Despite some recent significant advances in Statistics and its applications to Astronomy (Cash 1976, Cash 1979, Gehrels 1984, Schmitt 1985, Isobe et al. 1986, van Dyk et al. 2001, Protassov et al. 2002, etc.), there still exist numerous problems and limitations in the standard statistical methodologies that are routinely applied to astrophysical data. For instance, the basic algorithms used in non-linear curve-fitting in spectra and images have remained unchanged since the 1960′s: the downhill simplex method of Nelder & Mead (1965) modified by Powell, and methods of steepest descent exemplified by Levenberg-Marquardt (Marquardt 1963). All non-linear curve-fitting programs currently in general use (Sherpa, XSPEC, MPFIT, PINTofALE, etc.) with the exception of Monte Carlo and MCMC methods are implementations based on these algorithms and thus share their limitations.

It has long been known that non-linear curve-fitting, for all its apparent objectivity and the statistical theoretical foundation that enables us to evaluate the goodness of fits, is still something of an art. Leaving aside issues such as a correct specification of the asymmetrical errors that are usually prevalent in astrophysical situations (mostly due to the underlying Poisson distribution), fitting a model curve to the data is never a simple and straightforward process. More often than not, the parameters returned by the programs as those that “best fit” the data are not those that truly maximize the statistical likelihood, and are caused by the programs being trapped in local minima of the chi^2 surface. Furthermore, numerical errors also creep in to the outputs based on how stopping rules are implemented: cases abound where repeated applications of the fitting program simply to move the “best-fit” parameters closer to the true best-fit values but do not ever reach it. These problems are compounded when the number of parameters in the model are large (>10), and there are significant correlations between the parameters.

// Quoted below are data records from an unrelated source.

First-principles data

[HSE06] interstitial O near the interface of amorphous HfO2 on amorphous InGaZn4O7, 3.1 Å into the amorphous InGaZn4O7 from interface 1, bonded to 1 Ga + 1 In + 2 Zn at charge 0, bonded to 1 Ga + 1 In + 2 Zn at charge -2 (remark: one site in one model; a metastable level; the glass itself may hold the carrier; includes a wider rearrangement of the stack; this method missed its lab check; includes rebonding): energy of the vertical -2 → -1 charge transition level measured from the valence band edge of amorphous InGaZn4O7 = 0.49 eV, E(q = -1, geometry of q = -2) − E(q = -1, relaxed geometry) = 1.15 eV, mass-weighted atomic displacement on charge capture or emission, ΔQ (-1/-2) = 7.1 amu^½ Å
[harmonic transition-state theory on RPBE//rev-vdW-DF2] the reaction NiF2* → NiF* + F* on Ni/Si-terminated NiSi(111) (remark: a bond is so stretched that an adsorbate may be little more than its pieces; the saddle has no imaginary mode on a rigid slab; the surface itself rearranges; the barrier may be too low, as DFT didn't follow the whole path): log10 of the reverse rate constant in s⁻¹ at 300 °C, per site at unit coverages = 0.9
[r2SCAN+rVV10] initially clean Si(100)-p(2×2) with buckled dimers after adsorption of 8.5 Cl atoms per nm², surface area of 1.18 nm² per cell (remark: a rebuilt layer, which a real surface needn't reach): q_Si from Bader analysis before modification, averaged over surface Si that will bond to 1 added Cl = -0.08 e, post-modification mean Bader charge of surface Si bound to 1 added Cl = 0.74 e, mean Si–Si back-bond length before modification, for back bonds that stay intact, surface Si bonded to 1 of the added Cl = 2.348 Å, avg. Si-Si back bond length, modified surface, intact bonds, surface Si with 1 added Cl = 2.401 Å
[rev-vdW-DF2] reaction 20 Mo(s) + Mo((CH3)3CN)2Cl2(g) → MoCl2(s) + 8 Mo2C(s) + 2 Mo2N(s) + 9 H2(g) (remark: this method missed its lab check, putting depositions too far uphill): reaction energy (electronic) = -3.67 eV, Gibbs reaction energy at 200 °C, all gases at 1 bar each = -10.05 eV, Gibbs reaction energy at 300 °C, all gases at 1 bar each = -10.92 eV, Gibbs reaction energy at 400 °C, all gases at 1 bar each = -11.83 eV
[r2SCAN+rVV10] amorphous SiO2 with 4.1 OH per nm², reaction O-H* + MoCl5 → O-MoCl4* + HCl at a full inhibitor layer of (3-aminopropyl)triethoxysilane (bound by APTES + H* → SiC7H18NO2* + C2H6O; 1.4 per nm²), 1.45 nm² cell (remark: an unconfirmed saddle; one patch of a glass that a learned potential made; the slab has a lower form): qB(reacting Mo, TS) from Bader charge analysis = 2.23 e, qB(reacting Cl, TS) from Bader charge analysis = -0.58 e
[r2SCAN+rVV10] gaseous benzotriazole, N atom (bonded to 2 N), single molecule in vacuum: shortest N–N bond = 1.29 Å, maximum bond distance r_max(N–N) = 1.36 Å
[RPBE] GaAs (F-43m), [210] tensile deformation with full transverse and shear relaxation (remark: the same calculation in r2SCAN missed its lab check): ideal tensile strength (ITS, first local maximum in true stress) = 11.6 GPa
[RPBE at r2SCAN's lattice] beta-Si3N4 (P63/m), N-site C adjacent to Si-site B, charge +1, C1 symmetry, local vibrational mode: the highest of 3 (remark: may lie within the host's longitudinal optical band): vibrational frequency in the harmonic approximation = 1161 cm^-1
[r2SCAN] one F atom replacing one O atom in amorphous In-Zn oxide (In:Zn atomic ratio 1:3), on a fourfold-coordinated O site with Zn (1.95, 1.98, 2.01 Å) and In (2.22 Å) neighbors in the pristine host (remark: a learned potential made the glass; not checked against measurements; one site in one model): O-vacancy filling reaction energy vs. ½F2 (q_empty = 0, q_filled = +1, EF at CBM, favorable below zero) = -4.79 eV, O-vacancy filling reaction energy vs. ½F2 (q_empty = +2, q_filled = +1, EF at CBM, favorable below zero) = -5.25 eV
[RPBE] CoSi (P213), S in an interstitial position (remark: not checked against measurements; a host atom left its site as it relaxed; may not be converged with the cell's size): formation energy above that of the most favorable S site, at the Co-rich extreme where the formation energy of a native defect falls to zero = 5.39 eV, formation energy above that of the most favorable S site, at the Si-rich extreme where the formation energy of a native defect falls to zero = 3.67 eV, relative formation energy of S (most stable site = 0) at chemical potentials midway between the two limits = 4.53 eV
[r2SCAN on r2SCAN+rVV10 geometries] (0001)-oriented α-Al2O3 with its surface hydroxylated to 15.3 bridging OH per nm², reacted HBr (split into Br (with no bond to the surface) and H (on O)), adsorption density 0.73 nm⁻² (remark: other products may be lower): vacuum level (VL) shift due to the adsorbate, referenced to the adsorbate-free surface = 1.23 eV
[rev-vdW-DF2] an adlayer of N(CH3)3 on Ru(0001), 1.02 nm² cell: Φ at 1.0 adsorbates per nm² = 4.12 eV, Bader net charge per adsorbed species (mean) at 1.0/nm² = 0.08 e, Φ at 2.0 adsorbates per nm² = 3.41 eV, Bader net charge per adsorbed species (mean) at 2.0/nm² = 0.03 e, Φ at 2.9 adsorbates per nm² = 2.95 eV, Bader net charge per adsorbed species (mean) at 2.9/nm² = 0.00 e
[ωB97M-V//ωB97X-D3(BJ)] gaseous [AlH3]2, name: aluminium trihydride dimer (remark: not checked against measurements): AEA (anion rearranges) = 0.33 eV, vertical electron detachment energy of the rearranged anion = 2.18 eV
[r2SCAN on r2SCAN+rVV10 geometries] substitutional Ca on the Al site at the 180° domain wall lying in the (10-10) plane of wurtzite AlN, IDB* boundary (zigzag), defect carrying charge -1, sheet density of one defect per 93 Å², wall translated with a flat profile (remark: not checked against measurements; uncorrected for its images' field, which can attract the wall): domain-wall step barrier through the defect, easier direction = 3.221 eV, migration barrier for the domain-wall step through the defect, harder direction = 3.528 eV, largest overall uphill energy for the domain wall to get past the defect, easier of the two directions = 3.414 eV, overall barrier to wall passage through the defect, higher-barrier direction = 3.528 eV
[optB88-vdW//rev-vdW-DF2] the reaction CCHCCHC* → CCHC* + CHC* on Si-terminated TiSi(210) (axes b < c < a) (remark: not checked against measurements): ΔrE for separately adsorbed species = 0.41 eV
[r2SCAN] GeTe (R3m), (11-20) surface plane, polar rhombohedral structure, 16.8 Å slab, relaxed in the 1×1 cell, cut between atomic planes 2.09 Å apart, with Ge and Te outermost on both sides (remark: may be a surface state): E_vac − E_HOMO = 4.96 eV
[harmonic transition-state theory on RPBE//rev-vdW-DF2] decomposition of surface-bound AlF2 to surface-bound AlF and fluorine adatom on Mo(110): decadic logarithm of the forward rate coefficient in s⁻¹ at 200 °C = 6.9, decadic logarithm of the forward rate coefficient in s⁻¹ at 300 °C = 7.9, decadic logarithm of the forward rate coefficient in s⁻¹ at 400 °C = 8.7, log10 of the reverse rate constant in s⁻¹ at 300 °C, per site at unit coverages = 9.9
[HSE06 on r2SCAN geometries] In-Ga-Zn oxide (amorphous, 5:1:6 metal atomic ratio), O atom (bonded to 2 In and 2 Zn at 1.97 to 2.18 Å), non-defective cell, melt-quench realization 2 (remark: such values missed their lab check; a learned potential made the glass): C_Q(¹⁷O) = -1.65 MHz
[PBEsol] ZB AlN containing hafnium dopants on 18.8% of cation sites and compensating cation vacancies at a site fraction of 6.25%, cell and ions relaxed to zero stress, single Al36Hf9N48 SQS cell (remark: not checked against measurements): lattice parameter a = 4.463 Å
[BEEF-vdW on rev-vdW-DF2 geometries] bare monoclinic HfO2(-111), ordered monolayer of the carboxylic acid C11H5F17O2 (R-COOH → RCOO* + H*, R = 1H,1H,2H,2H-perfluorodecyl, H* on a surface anion), 2.29 molecules per nm², 1 per cell (remark: this kind of calculation missed its lab check; such changes were mostly too negative): coating-induced vacuum level shift without band bending = -1.44 eV
[ωB97M-V//ωB97X-D3(BJ)] gas-phase reaction Zr(O)H2⁻ → ZrH2⁻ + O (remark: not checked against measurements): dissociation energy at 0 K = 8.46 eV
[ωB97M-V/SMD//B3LYP-D4] third transition state in the aqueous cleavage of the Si-O bond of Si(OH)2-O in the ring Si(OH)2O(SiH2O) (a cluster model of strained SiO2) by H3PO4, 3 further explicit waters, etchant at 1 mol/L, associative path; at this point: Si-O breaks and 2 H transfers: Wiberg bond index (WBI) for the Si-O bond to the departing group = 0.48, IAO-derived charge of the silicon center = 1.87 e, net atomic charge of the leaving O from IAO population analysis = -1.04 e
[PBEsol] hexagonal La2O3, interstitial Ar (Ar_{i}) diffusion, path: the lowest for long-range travel within one plane, charge 0 (remark: not checked against measurements): E_mig = 1.01 eV
[LDA on rescaled PBEsol geometries] Co (P63/mmc), close-packed step edges (alternating A/B) on the (0001) face, unreconstructed monolayer-high steps modeled by a (01-18) vicinal slab with 8.5 Å terraces, mean value for the two steps that alternate (remark: such dipoles came out smaller than the few measured ones): step dipole moment per repeat unit (positive when it reduces the work function) = 0.178 D
[rev-vdW-DF2] Cl-on-S substitutional defect in suspended monolayer 2H-MoS2 subjected to 2% equibiaxial tension (remark: a carrier spreads over the cell; such values missed their lab check): ε(+1/0) − Ev = 0.88 eV, Ec − ε(+1/0) = 0.43 eV, defect level ε(+1/0) with respect to the vacuum level = -5.18 eV
[a collision-limit estimate on r2SCAN-D4//PBE0-D3(BJ)] gas-phase reaction [ScH3]2 → 2 ScH3 (remark: not checked against measurements): log10 of the upper-bound first-order rate constant (s⁻¹) in the high-pressure limit at 200 °C = -12.1, log10 of the upper-bound first-order rate constant (s⁻¹) in the high-pressure limit at 300 °C = -6.6, log10 of the upper-bound first-order rate constant (s⁻¹) in the high-pressure limit at 400 °C = -2.8
[r2SCAN] ZnTe (F-43m), intrinsic SF on (111), ε⊥ = +3% (tension positive), energies as enthalpies at the resulting constant normal stress: normal displacement across the fault (positive for expansion) = 0.025 Å, potential energy offset for electrons across the fault, cation-face side minus anion-face side = -0.013 eV
[HSE06] CaF2 (Fm-3m), interstitial F, in its lowest form at each charge (remark: not checked against measurements): isotropic elastic dipole in charge state -1 with the Fermi level at the VBM (positive for lattice expansion) = 4.8 eV
[PBEsol ΔSCF on r2SCAN geometries] HfZrO4 (Pc), Al on Zr's site next to Si on Hf's site, polar orthorhombic phase, Hf and Zr in alternate (001) planes, charge -1, atom: Si with 5 O at 1.72 to 1.87 Å, part of the defect (remark: such values missed their lab check; the frozen core may make Si's shifts 10 to 20% too large): ΔEB(Si 2p) relative to Si_Hf (q = 0) = -0.22 eV
[ωB97M-V/SMD//B3LYP-D4] aqueous-phase Si–O bond scission by HF + H3O⁺ in the SiO2 model cluster SiF3-OSi(OH)2F, associative reaction path, 1 M etchant as a preformed complex, 3 added explicit waters (remark: this method missed its lab check): Gibbs free energy of the reactant complex relative to the separated reactants at 25 °C = 23.7 kJ mol⁻¹, Gibbs free energy of the first transition state (Si-F bond formation and H transfer) relative to the separated reactants at 25 °C = 41.1 kJ mol⁻¹, ΔG of the first intermediate (adduct) vs. separated reactants at 25 °C = 16.6 kJ mol⁻¹, Gibbs free energy change ΔG on going from the separated reactants to the second TS (Si–O bond formation) at 25 °C = 40.6 kJ mol⁻¹, Gibbs free energy of the second intermediate (adduct) relative to the separated reactants at 25 °C = 31.7 kJ mol⁻¹, Gibbs free energy of the third intermediate (adduct) relative to the separated reactants at 25 °C = 24.6 kJ mol⁻¹
[ωB97M-V//r2SCAN+rVV10] XeF2 adsorbed on fluorinated β-Ga2O3(010), with 2.9 terminal F and 8.7 bridging F per nm², coverage 0.73 per nm², intact (remark: not checked against measurements; the surface is metastable, as it has a lower form): Ead (negative values indicate attraction to the surface) = -1.29 eV
[r2SCAN+rVV10] monoclinic (P21/c) Hf0.5Zr0.5O2 with La on 12.5% of the cation sites and Ta on 12.5% of the cation sites, stress-free, one quasi-random Hf12Zr12La4Ta4O64 cell (remark: not checked against measurements): Hill bulk modulus, BH = 137 GPa, VRH shear modulus = 84 GPa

A typical strategy adopted to ensure that the fitting process does result in the best possible fit, is to ensure that the fitting process begins with parameters that are very close to the true best-fit values. This is done by first carrying out the fitting in multiple stages, with only a few parameters fit at a time, holding the others fixed, until the parameter values returned by the program show that the solutions have converged. Only then is a fit to all the parameters attempted. Then, the errors on each parameter are computed by taking projections cutting through the chi^2 surface along each parameter axis, and if the best-fit values do not change during this process, then one can be confident that the best possible fit has been obtained.

What this means in practice is that studies that carry out automated fits to a large number of data sets where there is no possibility of human intervention, and thus no means to verify that the best fit parameters have been found, are unreliable. As an example, we show in the Figure above the case where a Gaussian model was fit 100 times to profiles generated by a Poisson with a mean mu=1000 (the Poisson profile is indistinguishable from a Gaussian for mu>~100, cf. Park et al. 2006) and with a total normalization of 1000. In all cases, the fits were started with initial values at the nominal best-fit values. The Figure shows a scatter plot of the initial value of the chi^2, obtained at the end of the first fit attempt, versus the final chi^2, obtained after going through the process described above. Changes as large as delta chi^2 approx 25 are seen, which changes the character of the fit significantly.